Getting restless in your current state? Check your bank balance before you move. We compiled data on over 100 million homes to find the three priciest (and least pricey) states for buying a house.
Note that we used final sales prices—not list prices—and that all numbers are from February, 2014.
48. West Virginia - $95,000
While West Virginia’s Jefferson County includes several high-priced properties, Nicholas and Wood County are home to some of the most affordable houses in the nation, with median selling prices of $55,000 and $60,000, respectively. As a general rule, houses in West Virginia tend to get more expensive to the north and east (nearer to Washington DC) and less expensive to the south and west.
49. Ohio - $91,450
West Virginia's northern neighbor, Ohio, earns the second-to-last spot on the list, with a median home selling price of just $91,450. The two counties most responsible for Ohio’s depressed market include Adams ($25,750), which lies just north of the Kentucky border, and Paulding ($33,675), which sits just south of #50 on this list.
50. Michigan - $82,000
Despite the auto industry’s resurgence, Michigan houses remain the cheapest in America, particularly near Flint and Detroit. During the 2007/2008 downturn, homes in Michigan’s largest county, Wayne, dropped from over $100,000 to under $15,000 in a matter of months. Recovery has been slow.
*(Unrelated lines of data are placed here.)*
Relaxed structures: Pd3Al

Films of Pd3Al with (101) faces were cut to different thicknesses. Each has the bulk's composition, and bare surfaces. The in-plane lattice was held at the bulk's, and all atoms relaxed.

The (101) surface of Pd3Al (I4/mcm), 4.4 Å film, relaxed in r2SCAN:
8
Lattice="5.3703 0 0 -2.6852 4.8476 0 0 0 15.665" pbc="T T F"
Pd 1.496 0.474 6.668
Pd 2.434 3.15 6.72
Pd 4.193 0.933 6.759
Al -0.063 3.14 6.957
Al 2.748 4.68 8.708
Pd 1.178 2.039 8.906
Pd 0.252 4.67 8.945
Pd 3.875 2.498 8.997

The (101) surface of Pd3Al (I4/mcm), 4.4 Å film, relaxed in PBEsol:
8
Lattice="5.3377 0 0 -2.6689 4.8192 0 0 0 15.665" pbc="T T F"
Pd 1.473 0.506 6.685
Pd 2.458 3.132 6.725
Pd 4.151 0.897 6.766
Al -0.054 3.121 6.93
Al 2.723 4.653 8.735
Pd 1.186 2.058 8.899
Pd 0.211 4.642 8.94
Pd 3.865 2.449 8.98

The (101) surface of Pd3Al (I4/mcm), 6.7 Å film, relaxed in r2SCAN:
12
Lattice="5.3703 0 0 -2.6852 4.8476 0 0 0 17.8873" pbc="T T F"
Pd 1.579 0.486 6.608
Pd 2.557 3.163 6.756
Pd 4.281 0.893 6.851
Al -0.007 3.137 6.863
Pd 1.146 2.011 8.819
Pd 0.175 4.653 8.944
Al 2.729 4.653 8.944
Pd 3.831 2.448 9.068
Al 2.678 1.321 11.024
Pd 1.596 3.565 11.036
Pd -0.128 1.295 11.132
Pd -1.106 3.972 11.279

The (101) surface of Pd3Al (I4/mcm), 6.7 Å film, relaxed in PBEsol:
12
Lattice="5.3377 0 0 -2.6689 4.8192 0 0 0 17.8873" pbc="T T F"
Pd 1.551 0.526 6.629
Pd 2.583 3.137 6.761
Pd 4.237 0.852 6.86
Al 0 3.119 6.851
Pd 1.15 2.035 8.828
Pd 0.131 4.626 8.944
Al 2.712 4.626 8.944
Pd 3.819 2.397 9.06
Al 2.669 1.313 11.037
Pd 1.568 3.58 11.027
Pd -0.086 1.295 11.126
Pd -1.118 3.906 11.258

The (101) surface of Pd3Al (I4/mcm), 8.9 Å film, relaxed in r2SCAN:
16
Lattice="5.3703 0 0 -2.6852 4.8476 0 0 0 20.1096" pbc="T T F"
Pd 1.552 0.5 6.575
Pd 2.555 3.159 6.763
Pd 4.248 0.893 6.855
Al -0.044 3.154 6.862
Pd 1.071 2.01 8.774
Pd 0.075 4.645 8.95
Al 2.676 4.628 8.884
Pd 3.764 2.393 9.142
Pd 1.607 3.552 10.967
Pd -0.075 1.3 11.16
Al 2.695 1.316 11.226
Pd -1.071 3.934 11.336
Al 0.044 2.79 13.248
Pd 3.808 0.204 13.254
Pd 2.815 2.785 13.346
Pd 1.133 0.597 13.535

The (101) surface of Pd3Al (I4/mcm), 8.9 Å film, relaxed in PBEsol:
16
Lattice="5.3377 0 0 -2.6689 4.8192 0 0 0 20.1096" pbc="T T F"
Pd 1.539 0.533 6.605
Al -0.022 3.135 6.85
Pd 2.583 3.138 6.781
Pd 4.216 0.861 6.873
Pd 1.088 2.027 8.792
Al 2.668 4.606 8.909
Pd 0.056 4.615 8.953
Pd 3.765 2.356 9.134
Pd 1.572 3.554 10.976
Pd -0.056 1.295 11.157
Al 2.669 1.304 11.201
Pd -1.088 3.883 11.318
Pd 3.79 0.229 13.237
Al 0.022 2.774 13.26
Pd 2.755 2.771 13.328
Pd 1.13 0.557 13.505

Today, those same houses sell for a median price of only ~$25,000. (Note that Michigan home selling prices are particularly volatile from month to month—depending on sales, median values can jump up and down $50,000 every 30 days.)
1. Hawaii - $412,400
The country’s youngest state is also the most expensive, with a median home selling price of $412,400. The biggest offender is Honolulu County, which includes the state’s capital and many of the priciest oceanfront properties—most houses in Honolulu sell for over $450,000. Popular tourist destination Maui is Hawaii’s next most-expensive county, with the median house going for $426,000.
2. California - $355,000
California is home to some of the priciest individual counties in America, including San Francisco ($960,000), Marin ($760,000), and San Mateo ($762,000). Silicon Valley might house some of the most successful entrepreneurs in the world, but for the rest of us, it’s quickly becoming impossible to afford. Those determined to live in The Golden State at a reasonable price should prospect north and east of the Bay Area in countries like Modoc, Lassen, and Del Norte, each of which offer houses at prices well under $100,000.
3. New York - $314,000
An international business center and perennial tourist favorite, New York City and its surrounding counties make New York state a particularly pricey region. Manhattan ($830,000) features New York’s most expensive properties, while Westchester County ($550,000) and Brooklyn ($525,000) also clock in far higher than national averages. Even with more affordable houses along the outskirts of the state, the median home selling price remains $314,000, good enough for third in the nation.